Festival planners may have missed Whingefest
(Riverfest 2011, its last edition, when INXS caused people to whinge in excess.)
There was a bit of fallout from our editorial earlier this week on the ever-shifting timeline of Brockville's elusive signature festival.
Some are angry at us pointing out, in a way I would consider diplomatic, that we were initially promised a new signature festival sometime this year, and what we now have are two years of build-up to a blockbuster in 2017.
I would go further and point out that, because the 2017 blockbuster appears tied, both in theme and funding, to Canada's 150th anniversary, there is every indication it will be a fun bash, but not a “signature” festival: something that is repeated every year and says “Brockville” the way Riverfest did.

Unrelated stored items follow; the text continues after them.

DFT results

We ran r²SCAN molecular dynamics on one impact of a neutral 15 eV Ar atom on bare W(110) (incident along the normal, aimed at a point 0.1 Å from the highest W atom, on a line that passes 0.10 Å from W at the top and 1.48 Å from W 2.1 Å below the top, slab at 0 K, depths below the host's highest atom, negative above it) (remark: one trajectory, not a mean) and found that its nearest-neighbor distance of the projectile at t = 1.3 fs is 4.29 Å, its nearest-neighbor distance of the projectile at t = 8.9 fs is 3.64 Å, its nearest-neighbor distance of the projectile at t = 16.6 fs is 2.99 Å, its nearest-neighbor distance of the projectile at t = 24.3 fs is 2.34 Å, its nearest-neighbor distance of the projectile at t = 34.8 fs is 1.67 Å and its nearest-neighbor distance of the projectile at t = 36.4 fs is 1.65 Å.

When pseudomorphic rhenium on silver (111) is calculated with RPBE (remark: the same calculation in r2SCAN+rVV10 missed its lab check on wetting), the layer 1 addition energy per atom, relative to the equilibrium bulk metal (negative: wets) is 2.48 eV, the layer 2 addition energy per atom, relative to the equilibrium bulk metal is -0.74 eV, the layer 3 addition energy per atom, relative to the equilibrium bulk metal is 0.57 eV, the change in surface energy on adding the first monolayer, relative to the bulk metal is 5.17 J/m2, the energy released per atom on forming the first monolayer from free gas-phase atoms (positive if exothermic) is 4.57 eV and the ΔE_bury per atom (first ML beneath one substrate layer) is -0.52 eV.

We ran r²SCAN+rVV10 on the reaction B-O + NH3 → B-NH2 + H-O of one molecule with one B-O bond in BPSG with an atomic ratio B:P:Si = 3:2:14 (modeled as Si28B6P4O75) (attack on B in one BO3 unit, breaking a representative 1.37 Å bond to the O that bridges 1 B and 1 Si at 138°) (remark: barely checked against measurements; the glass is a bond-switching model; probably about 0.2 eV too low, to judge by coupled cluster on molecules) and found that its barrier height ΔE‡ relative to the infinitely separated molecule and glass is 0.91 eV and its barrier height from the molecule's lowest-energy configuration adjacent to the bond is 1.63 eV.

We ran PW6B95-D3(BJ)//ωB97X-D3(BJ) on the gas-phase ligand exchange Ru(C2H5)Cp(CO)2 + SiH2Cl2 → RuHCp(CO)2 + SiHCl2CH2CH3 (remark: not checked against measurements) and found that its reaction enthalpy ΔHr (298 K) is -80.7 kJ mol⁻¹.

We ran scalar-relativistic MP2 on a two-atom system of uncharged Cl and Kr in free space (vs. Ecm, classical scattering on the repulsive part of V(r), lowest state found) (remark: not checked against measurements) and found that its transport cross section at 100 eV is 4.10 Å², its transport cross section at 300 eV is 2.40 Å² and its transport cross section at 1000 eV is 1.14 Å².

We ran scalar-relativistic ωB97M-V on a two-atom system of uncharged Ne and Ir in free space (vs. Ecm, classical scattering on the repulsive part of V(r), lowest state found) (remark: not checked against measurements) and found that its transport cross section at 100 eV is 3.38 Å², its transport cross section at 300 eV is 2.05 Å², its transport cross section at 1000 eV is 1.07 Å² and its transport cross section at 3000 eV is 0.532 Å².

We ran ωB97M-V//ωB97X-D3(BJ) on gaseous FeI(CO)4 (name: tetracarbonyliodoiron) and found that its Fe 3d character of the orbital vacated on vertical ionization is 62 %, its I 5p character of the orbital vacated on vertical ionization is 15 %, its C 2p character of the orbital vacated on vertical ionization is 8 %, its C 2s character of the orbital vacated on vertical ionization is 8 %, its O 2p character of the orbital vacated on vertical ionization is 4 % and its rms radius of the hole orbital for vertical ionization is 1.6 Å.

We ran HSE06 (relaxed in HSE06) on the F_O defect in a-In-Ga-Zn-O with a cation ratio of In:Ga:Zn = 1:2:1 (originally four-coordinate O site, 1.99 Å to Zn, 2.16 Å to In, 2.18 Å to Ga, 2.23 Å to In, Fermi level at the bottom of the conduction band, ½F2 and ½O2 as references) (remark: a learned potential made the glass; not checked against measurements; one site in one model) and found that its formation energy of the defect in the +1 charge state is -0.99 eV.

We ran DFT (r2SCAN) on a Zn atom (bonded to 4 O; 3.29 Å from the defect) at an O vacancy holding two H (charge +2; as one H on metal and a hydroxyl; the missing O was bonded to 1 Ga and 2 Zn; nearest metals Ga at 2.1 Å, Zn at 2.2 Å, Zn at 2.5 Å, Zn at 3.3 Å and Ga at 3.9 Å) in a-InGaZnO4 (low density, 5.53 g/cc) (remark: not checked against measurements; a learned potential made the glass; without the cell's charged background, about 0.2 eV higher per unit of positive charge; with the core hole its sign may differ) and found that its initial-state chemical shift of the Zn 1s binding energy from its mean in the defect-free film is -0.21 eV and its initial-state contribution to the Zn 1s binding energy shift, referenced to the same atom with no defect present is 0.19 eV.

We ran RPBE on rescaled r²SCAN geometries on bromine in an interstitial position (Br(i)) in cubic Ir (No. 225) (P_HBr = P_H2 = 1 bar, solid solution only, compounds not considered) (remark: not checked against measurements; the small cell strains the interstitial, raising its energy) and found that its log10 of the bromine solubility (atoms per host atom) at 100 °C is -157.8, its log10 of the bromine solubility (atoms per host atom) at 400 °C is -90.0 and its log10 of the bromine solubility (atoms per host atom) at 800 °C is -58.5.

We ran scalar-relativistic MP2 on an isolated pair of neutral Rh and Sb atoms (lowest electronic state found, relative to the separate atoms) (remark: not checked against measurements) and found that its interatomic potential energy U(r) at r = 1 Å is 257.4 eV, its interatomic potential energy U(r) at r = 1.1 Å is 167.4 eV, its interatomic potential energy U(r) at r = 1.2 Å is 107.7 eV, its interatomic potential energy U(r) at r = 1.3 Å is 68.11 eV, its interatomic potential energy U(r) at r = 1.4 Å is 42.08 eV and its interatomic potential energy U(r) at r = 1.5 Å is 24.80 eV.

We ran DFT (r2SCAN) on a Zn atom (bonded to 3 O and 1 H; to 4 O without the defect; 1.73 Å from the defect) at an O vacancy holding one H (charge +1; as H on metal; the missing O was bonded to 1 Ga and 2 Zn; nearest metals Ga at 1.7 Å, Zn at 1.9 Å, Zn at 2.9 Å, Ga at 3.4 Å and Zn at 3.4 Å) in amorphous phase of In-Ga-Zn-O with 1:1:4 cation stoichiometry (remark: such values missed their lab check; a learned potential made the glass) and found that its ⁶⁷Zn quadrupole coupling constant (C_Q) is -14.9 MHz and its asymmetry ηQ of the quadrupole coupling tensor is 0.50.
First-principles data

Calculations on a (100)-cut slab of Mg$_{2}$LaSnGe (about 9 Å thick) with DFT-HSE06 yield a computed band gap E$_{g}$ of 0.00 eV.

With DFT-r2SCAN, we obtain for Ag replacing Pd (site 1 of 3) in Ca$_{2}$Pd$_{4}$ZnGe$_{3}$ (space group P-4m2) (1 in 16) a D(E) averaged from about 0.4 eV below to about 0.4 eV above E$_{F}$ of 0.469 states/eV per atom.

With DFT-PBEsol, we obtain for Ti$_{3}$CoZn$_{2}$ (space group P4/mmm) a C33 of 161.4 GPa, a C44 of 30.81 GPa, a Poisson's ratio (Voigt–Reuss–Hill average) of 0.386, a longitudinal acoustic velocity (polycrystalline average) of 5.420 km/s, a polycrystalline transverse sound velocity of 2.338 km/s and a Debye temperature from elastic constants of 325.4 K.

With DFT-PBEsol, we obtain for Ag3Te2 (space group P-421m) a K$_{0}$ of 55 GPa.

Calculations on the neutral Sr vacancy in BaSrMg$_{4}$ (space group F-43m) (24-atom cell) with DFT-PBEsol yield a D(E) averaged from about 0.4 eV below to about 0.4 eV above E$_{F}$ of 0.849 states/eV per atom.

With DFT-r2SCAN, we obtain for the (010) Bi$_{3}$SbTe$_{2}$ surface (space group C2/c) (20.9 Å film) an E$_{vac}$ − E$_{F}$ of 3.90 eV.

Calculations on the neutral B vacancy (8-fold site) in ScMoB$_{2}$ (space group Amm2) (28-atom cell) with DFT-PBEsol yield a D(E) averaged from about 0.4 eV below to about 0.4 eV above E$_{F}$ of 0.480 states/eV per atom.

With HISS, we obtain for In$_{2}$Al$_{3}$Sb$_{5}$ (space group I-4m2) a computed smallest direct gap of 1.730 eV and a direction-averaged hole mass m$_{h}$ (harmonic mean) of 0.175 m0.

With WC, we obtain for the (11-20) Sr$_{3}$Bi$_{2}$ surface (space group P-3m1) (14.1 Å film) an EA of 3.14 eV.

With DFT-r2SCAN, we obtain for Cd replacing Al in PtNi$_{3}$Al$_{4}$ (space group I4/mmm) (1 in 16) a D(E) averaged from about 0.4 eV below to about 0.4 eV above E$_{F}$ of 0.437 states/eV per atom.

With DFT-PBEsol, we obtain for BaYCu$_{2}$Ge$_{2}$ (space group P-3m1) a D(E) averaged from about 0.4 eV below to about 0.4 eV above E$_{F}$ of 0.415 states/eV per atom.

With r2SCAN+D3(BJ), we obtain for Bi4SeTe5 (space group P2/m) a median optical transition energy of 2.304 eV.

Calculations on Pt$_{2}$Cu (space group Pnma) with HISS+SOC yield a computed band gap E$_{g}$ of 0.00 eV.

Calculations on Co replacing Rh in IrRh$_{3}$ (space group Pm-3m) (1 in 24) with DFT-HSE06 (remark: doubtful) yield an energy of substitution of -0.45 eV.

With SevenNet-l3i5 (machine-learned potential), we obtain for Ni$_{7}$PtCu (space group Fmm2) a K$_{0}$ of 204 GPa.

With DFT (LDA), we obtain for HgPbSn4TeSSe4 (space group Cmmm) (remark: doubtful: it includes the strain energy of another functional's geometry) an enthalpy of mixing ΔH$_{mix}$ from the Cmmm end members Pb$_{2}$Sn$_{4}$TeSSe$_{4}$ and Hg$_{2}$Sn$_{4}$TeSSe$_{4}$ of 1.282 meV atom⁻¹.

Calculations on Ga4Se3S (space group Cm) with r2SCAN+D3(BJ) yield a cell volume per atom of 23.7 Å³ per atom.

Calculations on a neutral Ga vacancy (site 7 of 7) in Ga7P4As2Sb (space group Cm) (42-atom cell, from the pure elements) with r2SCAN+rVV10 (remark: doubtful: it includes the strain energy of another functional's geometry) yield an energy of formation of 4.42 eV.

Calculations on the neutral Al vacancy (6-fold site) in Ru$_{5}$Al$_{6}$ (space group C2/m) (33-atom cell) with r2SCAN+D3(BJ)-ATM yield a D(E) averaged from about 0.4 eV below to about 0.4 eV above E$_{F}$ of 0.709 states/eV per atom.

With DFT-PBEsol, we obtain for a neutral Al antisite on the Ir site in IrCo$_{5}$Al$_{2}$ (space group Amm2) (32-atom cell) a D(E) averaged from about 0.4 eV below to about 0.4 eV above E$_{F}$ of 1.273 states/eV per atom, a spin polarization around the Fermi energy of -58.30 %, a total spin magnetic moment of the cell of 24.96 μ_B and a highest spin magnetic moment among all atomic sites of 1.375 μ_B.

With OFR2, we obtain for Rh$_{3}$Ni$_{2}$CuAl$_{6}$ (space group C2/m) a D(E) averaged from about 0.4 eV below to about 0.4 eV above E$_{F}$ of 0.453 states/eV per atom.

With PET-OMat-S (machine-learned potential), we obtain for Rb$_{2}$HgGeSe$_{4}$ (space group I-42m) a C44 of 4.59 GPa, a Poisson's ratio (Voigt–Reuss–Hill average) of 0.308, a longitudinal acoustic velocity (polycrystalline average) of 2.359 km/s, a polycrystalline transverse sound velocity of 1.242 km/s and a Debye temperature from elastic constants of 130.7 K.

Calculations on a sheet of CrS2 (space group R3m) (1 layer) with DFT (LDA) yield an EA of 4.97 eV.

Calculations on the (11-20) Zr$_{2}$Se surface (space group P6$_{3}$/mmc) (5.2 Å film) with DFT-r2SCAN yield an average nearest-neighbor distance of 2.734 angstrom, an extent of the slab's atomic coordinates along the surface normal of 4.186 angstrom and a minimum atomic pair distance r$_{min}$ of 2.711 angstrom.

Yes. I am using the R-word.
In fact, a few days of pondering this has led me to believe Riverfest offers up a critical clue in explaining why the folks at the Brockville and District Chamber of Commerce are having such a hard time replacing it.
Could it be they have not factored in the power of Whingefest?
That's how I described the orgy of Snarlingtown glory that seemed always to follow Riverfest in its latter years and ultimately helped bury it.
In retrospect, I realize my Whingefest column of 2011 chronicled the emergence, in Brockville, of a phenomenon already seen elsewhere: the impact of anonymous commenters (anonymity sadly being an Internet standard these days) on civic participants who grew up in a print age.
In years and decades past, people with a propensity to dump on Riverfest were most likely to keep their opinions to themselves, realizing, perhaps even subconsciously, that dumping publicly on these volunteers would make them look like knuckledraggers petulantly insulting their betters.
Every now and then, one or two of these types would pen a letter to the editor, and that would be about the extent of it.
Then came the Internet and the sequence of circumstances that made it commonplace for knuckledraggers to hide their true identities, thereby avoiding shame while they whinged and dumped to their Grinch-sized hearts' content.
I have to think at least some of those longtime Riverfest volunteers were unable to adapt to the shock of this sudden online flow of excrement. I have to think that was at least partly behind these people's decision to call it quits.
And I have to think these same people, and others who watched their fate from the online sidelines, have now been reacting to the Chris Hums and Steve Weirs of this community with a curt thanks-but-no-thanks.
Once we all factor in this new reality of the Internet age, the reality that brushing off increasingly vicious trolls and knuckledraggers is now part of the volunteer's job description, we should all be more than willing to cut some slack for people trying to design a new festival that will require volunteers.
Since this whole festivals and events project began, every new idea suggested, once reported online, has engendered more snarl than discussion. Amid efforts to engage with the community on the shape and form of a new signature festival, this creates either background noise or outright pollution.
It might have taken the Chamber folks a bit of time to realize Brockville has become a nastier place through the power of online commenting.
Maybe nastier places don't want festivals.